> [Your task]: According to the dictionary entries for "Ultimate" and "Belief", which two words are given as synonyms after "Syn:" in the entry for "Ultimate"?

··· Document passage ···

Source : Webster's Revised Unabridged Dictionary (1913)

Ultimate \Ul"ti*mate\, a. [LL. ultimatus last, extreme, fr. L.
   ultimare to come to an end, fr. ultimus the farthest, last,
   superl. from the same source as ulterior. See {Ulterior}, and
   cf. {Ultimatum}.]
   1. Farthest; most remote in space or time; extreme; last;
      final.

            My harbor, and my ultimate repose.    --Milton.

            Many actions apt to procure fame are not conductive
            to this our ultimate happiness.       --Addison.

   2. Last in a train of progression or consequences; tended
      toward by all that precedes; arrived at, as the last
      result; final.

            Those ultimate truths and those universal laws of
            thought which we can not rationally contradict.
                                                  --Coleridge.

   3. Incapable of further analysis; incapable of further
      division or separation; constituent; elemental; as, an
      ultimate constituent of matter.

   {Ultimate analysis} (Chem.), organic analysis. See under
      {Organic}.

   {Ultimate belief}. See under {Belief}.

   {Ultimate ratio} (Math.), the limiting value of a ratio, or
      that toward which a series tends, and which it does not
      pass.

   Syn: Final; conclusive. See {Final}.

Belief \Be*lief"\, n. [OE. bileafe, bileve; cf. AS. gele['a]fa.
   See {Believe}.]
   1. Assent to a proposition or affirmation, or the acceptance
      of a fact, opinion, or assertion as real or true, without
      immediate personal knowledge; reliance upon word or
      testimony; partial or full assurance without positive
      knowledge or absolute certainty; persuasion; conviction;
      confidence; as, belief of a witness; the belief of our
      senses.

            Belief admits of all degrees, from the slightest
            suspicion to the fullest assurance.   --Reid.

   2. (Theol.) A persuasion of the truths of religion; faith.

            No man can attain [to] belief by the bare
            contemplation of heaven and earth.    --Hooker.

   3. The thing believed; the object of belief.

            Superstitious prophecies are not only the belief of
            fools, but the talk sometimes of wise men. --Bacon.

   4. A tenet, or the body of tenets, held by the advocates of
      any class of views; doctrine; creed.

            In the heat of persecution to which Christian belief
            was subject upon its first promulgation. --Hooker.

   {Ultimate belief}, a first principle incapable of proof; an
      intuitive truth; an intuition. --Sir W. Hamilton.

   Syn: Credence; trust; reliance; assurance; opinion.

··· Data block ···

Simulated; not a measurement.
{"formula": "LiNbO3", "space_group": "R3c", "property": "the electronic and static permittivities, Born charges and optical vibrations at Γ", "method": {"name": "the dielectric response, starting from the crystal as relaxed in HSEsol", "program": "our DFT code", "run_in": "HSEsol", "as_run": ["Our DFT code calculated the response to a field and the vibrations at Γ by perturbation theory in HSEsol, for the relaxed crystal. The force constants come from a coarser k-mesh than usual, and are corrected by the change that r²SCAN shows between the two."], "by_quantity": ["birefringence: HSEsol, of the electrons alone, at long wavelengths; in size", "refractive index: HSEsol, of the electrons alone, at long wavelengths"], "in_general": "Perturbation theory gives the electronic permittivity and, except in most magnets, the Born charges. Where it can't take the ground state's functional, another stands in. Harmonic vibrations give the ions' part. Against measurements, r²SCAN's electronic permittivity was typically 5% off (HSE06's 2%), at worst 31% high or 66% low, and the top frequency 3%. Across 120 crystals, r²SCAN's static permittivity was typically 4% off below 20, and 21% above. Our DFT code gives the electrons' response and force constants. A repeat uses VASP. Our own scripts take slopes where runs give only forces or Berry phases, impose symmetry and sum rules, find the modes, and apply Gonze and Lee's formulas."}, "notes": ["Our DFT code calculated the response to a field and the vibrations at Γ by perturbation theory in HSEsol, for the relaxed crystal. The force constants come from a coarser k-mesh than usual, and are corrected by the change that r²SCAN shows between the two."], "values": {"electronic_permittivity": 4.62, "static_permittivity": 35.2, "refractive_index": 2.15, "birefringence": 0.051, "lowest_optical_vibration_at_Γ_in_cm⁻¹": 158, "highest_vibration_at_Γ_without_the_longitudinal_shift_in_cm⁻¹": 926, "highest_vibration_at_Γ_with_the_longitudinal_shift_in_cm⁻¹": 926}, "structure": {"cell": {"a": 5.095, "c": 13.721}, "sites": [["Li", "6a", 0, 0, 0], ["Nb", "6a", 0, 0, 0.2178], ["O", "18b", 0.0468, 0.344, 0.2817]], "relaxed_in": "HSEsol", "starting_structure": "a measured one from the Crystallography Open Database"}, "notes_on_the_results": {"notes": ["Electronic permittivity ε∞, with the ions held: 4.70 in the plane of a and b and 4.48 along c, with a mean of 4.62. Well below the gap and above the vibrations, the mean gives a refractive index of 2.150, and the birefringence is 0.051, with the lower index for a field along c.", "Born charges in e, as means over directions: Li +1.14, Nb +6.98, O −2.71 (principal values −5.15, −1.58 and −1.39). For a shift and a field along c they are +1.03, +6.57 and −2.53.", "Static permittivity, with the ions free and the cell held: 40.6 in the plane of a and b and 24.3 along c, with a mean of 35.2. Of the 30.6 that the ions add to the mean, 14.1 comes from the vibration at 158 cm⁻¹ (kinetic energy 70% O and 27% Nb), 5.59 from that at 256 cm⁻¹ (65% O, 19% Nb and 16% Li) and 4.26 from that at 269 cm⁻¹ (87% O). The polar vibrations' mean frequency, weighted by what each adds and taken over inverse squares, is 202 cm⁻¹.", "Optical vibrations at Γ, without the longitudinal shift, run from 158 to 926 cm⁻¹, and number 27. The lowest one's kinetic energy is 70% O and 27% Nb, and the highest one's 99% O. With the field that a long polar wave brings, the polar vibrations reach 897 cm⁻¹ at most, so the highest frequency is still the 926 of one that isn't polar."]}, "run_times": {"this_calculation": ["Our DFT code, HSEsol DFPT Γ-point phonons with their ground state (10 atoms, 4×4×4 k-mesh): 2.6 min on 16 vCPUs (AMD EPYC).", "Our DFT code, r²SCAN DFPT Γ-point phonons with their ground state (10 atoms, 4×4×4 k-mesh): 81 s on 4 vCPUs (AMD EPYC).", "Our DFT code, r²SCAN DFPT Γ-point phonons with their ground state (10 atoms, 108 k-points): 72 s on 16 vCPUs (Intel Xeon).", "Our DFT code, HSEsol single point (10 atoms, 3×3×3 k-mesh): 5 s on 16 vCPUs (AMD EPYC).", "Our DFT code, HSEsol DFPT permittivity and Born charges with their ground state (10 atoms, 3×3×3 k-mesh, 4×4×4 k-mesh for the field's response in a reduced basis, 3×3×3 k-mesh for the exact exchange in that response): 4.2 min on 16 vCPUs (AMD EPYC).", "Together these used 2.2 vCPU-hours."]}}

···

> [Solution]: Final and conclusive.